Intercenter Panels

The centers had begun coordinating their work on Apollo months before the GE integration role was proposed. In November 1960, the Space Task Group initiated Apollo technical liaison groups. Rapid program advances, following President Kennedy's 25 May 1961 address, prompted closer relations. In October 1961, von Braun and Robert Gilruth established the MSFC-STG (later MSC) Space Vehicle Board to resolve all space vehicle problems such as design, systems, research and development tests, planning, schedules, and operations.7 Four panels were initially set up to integrate the efforts of Apollo and Saturn working groups. These panels served as "idea-exchange platforms," where centers could discuss their plans before pursuing them in depth. The panels also established a formal level of agreement, a means of obligating each center to a course of action. Over the next two years, the panels provided working-level communication between the centers. Von Braun indicated their importance in a December 1963 letter to George Mueller, Holmes's replacement as chief of Manned Space Flight: "The intercenter panels have proved to be the only effective medium of working out technical problems in detail which cut across Center lines."8

A Launch Operations Panel was among the four panels initially established by the Space Vehicle Board. The charter stated that the panel would:

Saturn C-5 and Apollo design decisions and the selection of stage contractors crowded the MSFC and MSC calendars during the remainder of 1961, delaying the inauguration of the panels for five months.

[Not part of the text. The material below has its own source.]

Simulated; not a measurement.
{"formula": "Cu3Au", "space_group": "Pm-3m", "property": "Seebeck coefficient against doping and temperature", "of": {"carriers": "electrons"}, "method": {"name": "Boltzmann equation at a constant relaxation time, on r²SCAN's bands with spin–orbit coupling", "program": "The DFT code and BoltzTraP2 26.3.1", "known_error": "In our tests on six undoped semimetals at 300 K, it had the wrong sign in four, and missed the measured coefficients by 9 to 177 μV/K. In later tests with the DFT code on ScAs and WSi₂, whose bands overlap by over 1 eV, it had the right signs, and missed their small coefficients by up to 7 μV/K. Our only test on a doped crystal whose bands overlap by over 0.1 eV in r²SCAN was Cu₃SbSe₄, which is really a semiconductor, and there it missed measured coefficients by up to 340 μV/K."}, "notes": ["Each mass is that of one parabolic band with as many electrons and the same conductivity or Seebeck coefficient. Those are of the electrons alone, and count the undoped crystal's own among them.", "While one sign of carrier conducts, the coefficient depends on how the relaxation time changes with energy, and not on its length. The second set of values has scattering in proportion to the density of states, which in doped crystals missed measurements by more, nearly always falling short, and sometimes had the wrong sign. Among undoped semimetals it had the measured sign in CoSi, NbP, NbAs, TaAs and ScAs, but on r²SCAN's bands not in Fe₂VAl.", "Doping only moves the Fermi level in the static crystal's bands, which is crude at 10²¹ per cm³. Phonon drag and polarons are left out, and whether the crystal can be so doped or so heated isn't calculated."], "caution": "Some of these results are doubtful; see the notes after them.", "structure": {"cell": {"a": 3.734}, "sites": [["Cu", "3c", 0, 0.5, 0.5], ["Au", "1a", 0, 0, 0]], "relaxed_in": "r²SCAN", "starting_structure": "a measured one from the Crystallography Open Database"}, "values": {"seebeck_coefficient_microvolt_per_K": null}, "ground_state": {"method": "r²SCAN", "program": "dft", "energy_above_hull_meV_per_atom": 0, "magnetic_order": "none"}, "notes_on_the_results": {"notes": ["The interpolation misses further points by about 18 meV, which is more than our check allows. So the figures are only a guide, and aren't counted as this crystal's values.", "The undoped crystal's own electrons and holes change the coefficient by 10 μV/K or more up to 10²¹ per cm³ at 300 K, up to 10²¹ at 600 K and up to 10²¹ at 900 K, and the second set's often at heavier doping and lower temperature too. Those values hang on the overlap, and on giving electrons and holes the same relaxation time. r²SCAN can close a real gap.", "The bands have an overlap of 1.94 eV, against an overlap of 2.40 eV without spin–orbit coupling. A narrow gap or an overlap can change much with the method, and these results with it.", "Within 0.3 eV of their bottom, the conduction bands have minima at R (one valley, shared by 2 bands). Valleys with a barrier of under 15 meV between them count as one.", "BoltzTraP2 interpolated the bands from 690 k-points that symmetry leaves distinct, and misses further points in and around the overlap by about 18 meV.", "If the real crystal has a gap, even HSE06 may leave it too narrow or closed, since the structure was relaxed without one, which can move the bonds that set it.", "The undoped values hang on the overlap, and the coefficient above all on the assumption that electrons and holes have the same relaxation time.", "The highest power factor is sought among the dopings of 10¹⁷ to 10²¹ per cm³ that give the coefficient the carriers' own sign, and leave the Fermi level within 0.5 eV of the overlap. At 300, 600 and 900 K it is still rising at one of those limits. At 300, 600 and 900 K its coefficient is under 100 μV/K in size, so the carriers' own conduction of heat would leave a poor thermoelectric."]}, "run_times": {"this_property": ["r²SCAN+SOC single point with band energies (4 atoms, 11×11×11 k-mesh, bands at 40 k-points): 13 s on 4 vCPUs (AMD EPYC).", "r²SCAN+SOC single point with band energies, 3 runs (4 atoms, 11×11×11 k-mesh): from 9 s (bands at 179 k-points) to 10 s (bands at 251 k-points) on 16 vCPUs (AMD EPYC), summing to 28 s.", "BoltzTraP2, band interpolation and Boltzmann transport (4 atoms, 12 bands, 690 irreducible k-points): 36 s on 4 vCPUs (Intel Xeon).", "BoltzTraP2, band interpolation and search for valleys (4 atoms, 12 bands, 690 irreducible k-points): 30 s on 4 vCPUs (Intel Xeon).", "Together these used 13 vCPU-minutes."]}}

In early February 1962, the Preflight Operations Division at Houston asked LOD to join in an Apollo coordinating committee patterned after a Mercury group. Petrone's Heavy Space Vehicle Office rejected the suggestion, citing the October agreement between von Braun and Gilruth. Petrone proposed, instead, a Launch Operations Panel meeting to discuss Apollo requirements.

When Petrone repeated his proposal the following month, Preflight Operations acceded to such a meeting on 15 March. The 27 members who attended the first session agreed to set up sub-panels that would exchange technical information at the working level. The panel would consider problems raised by the sub-panels; concur, where appropriate, with sub-panel conclusions or agreements; evaluate unresolved problems; and assign new tasks and deadlines.10

Attendance at the second meeting on 20 June 1962 nearly doubled, as representatives from NASA Headquarters, General Electric, and the stage contractors joined the discussion. The group organized seven sub-panels: electrical; facilities and complexes; launch preparations; propellants and gases; firing accessories and mechanical support equipment; trajectories and flight safety; and instrumentation, tracking, and data acquisition. As Petrone reported back to Debus, "It is now possible for all operating level personnel in respective areas of responsibility to directly resolve technical problems on an expedited basis in groups of reasonable size."11 During the following year, the Facilities and Complexes sub-panel met monthly, the others less frequently. Seventy-five NASA and contractor representatives attended the fourth meeting of the full panel on 1 August 1963. Although spacecraft requirements were the major topic, the participants also discussed the role of a proposed Panel Review Board.12

An OMSF-directed Panel Review Board had emerged from conversations between Wernher von Braun and Joseph Shea in May 1963. Previously, when panel matters required adjudication, the three center directors had met as a review board. Von Braun considered the arrangement unsatisfactory because, in striving for compromise, the directors had sometimes passed up the best solution; OMSF's participation on the board might help correct this. Shea welcomed von Braun's offer. OMSF had found itself exercising little influence over the panels; further, the board could control the proliferation of integration groups. The number of intercenter panels had increased to seven, and there were ten other groups handling OMSF-center interface matters.* Many agreed with Robert Gilruth's complaint, "there are too many meetings."13 During its first session, held at Cape Canaveral in August, the Panel Review Board abolished two groups, placed several more under existing panels, and created a Documentation Panel to control the growing stacks of paperwork.14


* The seven intercenter panels were Launch Operations, Mechanical Design Integration, Electrical Systems Integration, Instrumentation and Communications, Flight Mechanics, Crew Safety, and Mission Control Operations. The ten other groups that had sprung up were the Integration Review Board, System Checkout Design Review Board, Reliability Assessment Review Board, Apollo Engineering Documentation Board, Policy Review Board for GE Project Effort, Systems Review Meeting, Communications and Tracking Steering Panel, Communications and Tracking Working Group, Systems Description Steering Committee, and the Apollo Reference Trajectory Working Group. Except for the Launch Operations Panel, the activities of these groups and panels go beyond the limit of this work.